During that Ryder Cup year of 2012, the big-hitting Colsaerts – whose 447-yard clatter during the Wales Open in 2014 was a European Tour record - was the biggest golfing name to come out of Belgium since the celebrated Flory Van Donck made his mark on the international scene in the 1950s with a brace of second place finishes in the Open Championship. The career slump that followed the high of the Ryder Cup has seen him overtaken in the popularity stakes by his emerging countryman Thomas Pieters, who was a shining light in the transatlantic tussle this year, but Colsaerts is in the midst of a second coming. Competing in America may have flung something of a star spangled spanner into his career works but the two-time European Tour winner is relishing the home comforts of his own continent again. A quartet of top-four finishes this season, including a third place in the Scottish Open and a fourth in the end-of-year DP World Tour Championship, underlined his resurgence. “I remember the first time I came back to Europe and I said ‘this is refreshing, people talk to one another’. In the lounges in the US there were players there all sitting at eight or nine different tables. In Europe you don’t have that. It’s much more like a fraternity type of thing where people get along. There’s more laughter in Europe too. Here you can make fun of somebody and they will laugh, whereas in America they take it as an offence. I had a few raises of the eyebrows from people when I was just making a joke and they have taken it the wrong way. When you are born and live in a European city when you’re really young you can’t adapt to living in the US that quickly, it’s just not possible.”

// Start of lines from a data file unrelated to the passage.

A neutral vacant As site in RuAsP [Pmn2$_{1}$] (24-atom cell) was studied in PBE, where its theoretical widest band gap in the vicinity of the Fermi level equals 0.231 eV and its theoretical HOMO-LUMO gap equals 0.000 eV. Experimentally, undoped RuAsP (phase not stated) has an optical gap of 0.8 eV (298 K, approximate, sintered powder, diffuse reflectance).
Within PBEsol0, perovskite lanthanum scandate is found to have a theoretical widest band gap in the vicinity of the Fermi level of 6.593 eV and a theoretical HOMO-LUMO gap of 6.593 eV. As measured, LaScO3 (Pnma) has a band gap of 6.0 eV (onset of optical conductivity).
A neutral S vacancy (site 2 of 5) in Mg6S5Se [P3m1] (36-atom cell) was studied in HSE06@PBE, where its theoretical widest band gap in the vicinity of the Fermi level equals 2.617 eV and its theoretical HOMO-LUMO gap equals 2.617 eV.
Ga$_{2}$InP$_{2}$As [P3m1] was studied in PBEsol, where its theoretical widest band gap in the vicinity of the Fermi level equals 0.560 eV and its theoretical HOMO-LUMO gap equals 0.560 eV.
Within PBE, an Al atom occupying a Ge lattice site (site 3 of 5) in SiGe$_{5}$N$_{8}$ [Pm] (1 in 10) (remark: doubtful: the moment doesn't fit the electron count, so bands are partly filled on this k-mesh) is found to have a theoretical widest band gap in the vicinity of the Fermi level of 2.633 eV and a theoretical HOMO-LUMO gap of 0.000 eV.
A neutral Si-on-N antisite (site 2 of 4) in MgZnSi2N4 [P21] (32-atom cell) was studied in HSE06, where its theoretical widest band gap in the vicinity of the Fermi level equals 2.210 eV, its theoretical HOMO-LUMO gap equals 0.983 eV, its total spin moment m$_{s}$ of the cell equals 1 μB and its largest on-site spin moment equals 0.161 μB.
Se replacing Cl (Se_Cl) in a sheet of AlCl₃ (16.7% Se-doped, at an in-plane biaxial strain of +1%) was studied in PBEsol, where its theoretical widest band gap in the vicinity of the Fermi level equals 3.563 eV and its theoretical HOMO-LUMO gap equals 0.561 eV.
Within LDA, a Bi atom occupying a S lattice site in MoSSe [P6$_{3}$mc] (1 in 8) is found to have a theoretical widest band gap in the vicinity of the Fermi level of 0.568 eV and a theoretical HOMO-LUMO gap of 0.000 eV. As measured, MoSSe (Janus 1H monolayer, P3m1) has an optical gap of 1.75 eV (monolayer, 77 K, photoluminescence).
Within HSE06@PBE, neutral interstitial Zr in SnZrBa$_{2}$O$_{6}$ [P4/mmm] (30-atom cell) is found to have a theoretical widest band gap in the vicinity of the Fermi level of 2.251 eV and a theoretical HOMO-LUMO gap of 1.036 eV. As measured, undoped BaZr0.5Sn0.5O3 (alloy, Pm-3m) has a band gap of 4.2 eV (UV-vis diffuse reflectance at room temperature).
SnSSe [P3m1] was studied in HSE06@PBE, where its theoretical widest band gap in the vicinity of the Fermi level equals 1.219 eV and its theoretical HOMO-LUMO gap equals 1.219 eV. As measured, SnSSe (alloy, P-3m1) has a band gap of 1.59 eV (nanostructure, diffuse reflectance).
Within rVV10, a Bi atom occupying a Te lattice site in Sb$_{2}$Se$_{2}$Te [R3m] (25% Bi) is found to have a theoretical widest band gap in the vicinity of the Fermi level of 0.251 eV and a theoretical HOMO-LUMO gap of 0.000 eV.
Within PBE, a neutral O interstitial in Zr2GeSiO8 [I-4] (24-atom cell) is found to have a theoretical widest band gap in the vicinity of the Fermi level of 3.979 eV and a theoretical HOMO-LUMO gap of 3.979 eV.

In experiments on GeTe (R3m), the optical gap is 0.8 eV (crystalline, approximate absorption edge, probably Burstein-shifted above the true gap). cubic GeTe (Fm-3m) was studied in HISS, where its calculated band gap equals 0.78 eV.
monoclinic ordered Sn0.5Ge0.5Se2 (C2) ([100] axis strained uniaxially by -2%) was studied in r2SCANh, where its calculated band gap equals 2.43 eV.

DFT results

| formula | symmetry | system | theory | remark | highest zone-center phonon [cm-1] | expt. |
|---|---|---|---|---|---|---|
| Cs2AuBr | P4/mmm | on the lattice of Cs2AuCl | HSE06 | without LO-TO splitting | 79 | - |
| orthorhombic Al<sub>3</sub>AsSb<sub>2</sub> | Imm2, No. 44 | - | PET-OMat-S (machine-learned potential) | without LO-TO splitting | 334 | - |
| hexagonal YTlSSe | P-6m2, No. 187 | - | PET-MAD-S 1.6 (machine-learned potential) | without LO-TO splitting | 276 | - |
| monoclinic TaPt<sub>5</sub> | C2/m, No. 12 | biaxially strained by +3% in the (001) plane, cell otherwise fixed | PBEsol | without LO-TO splitting | 161 | - |
| Ba3AlO4F | I4/mcm | - | HSE06 | without LO-TO splitting | 700 | - |
| cesium silver bismuth chloride double perovskite | Fm-3m, No. 225 | under biaxial strain of -1.6% in the (001) plane | r²SCAN | without LO-TO splitting | 286 | unstrained Cs2AgBiCl6 (Fm-3m): highest zone-centre phonon = 280 cm⁻¹ (single crystal, Raman spectroscopy at 532 nm) |
| orthorhombic antimony(III) fluoride | Ama2, No. 40 | - | MACE-MPA-0+D3(BJ) (machine-learned potential) | without LO-TO splitting | 551 | - |
| orthorhombic Ra<sub>3</sub>SrSe<sub>4</sub> | Cmmm, No. 65 | cell parameters taken from Ra<sub>3</sub>SrS<sub>4</sub> | r²SCAN | without LO-TO splitting | 161 | - |
| orthorhombic Cs<sub>3</sub>H<sub>2</sub>F | Immm, No. 71 | biaxially strained by +1.5% in the (001) plane, cell otherwise fixed | PBEsol | without LO-TO splitting | 597 | - |
| cubic LiCaIrH<sub>6</sub> | F-43m, No. 216 | - | HSE06 | without LO-TO splitting | 2116 | - |
| orthorhombic Au<sub>2</sub>HgSiSe<sub>2</sub>Te<sub>2</sub> | Fmm2, No. 42 | - | PBEsol | without LO-TO splitting | 349 | - |
| triclinic BaCu<sub>2</sub>GeS<sub>3</sub>Se | P1, No. 1 | under biaxial strain of -2% in the (100) plane | r²SCAN | without LO-TO splitting | 389 | - |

If Donald Trump is bawling about making America great again, it’s clear that America simply grated on Colsaerts. Making the European Ryder Cup team against those Americans for the 2018 match in Paris is certainly a goal. “Being Belgian it would be nice to make the team to shove it up the French,” he said with a smile as he stirred up a bit of local rivalry. “For many reasons, the Scots and the Belgians are a bit similar. We don’t take ourselves too seriously, we are the little sister of another country in a way. I’ve always got on well with the Scots. It is pretty tough to get into the Ryder Cup team but I do feel that if I get on a run then it is something that is definitely achievable.”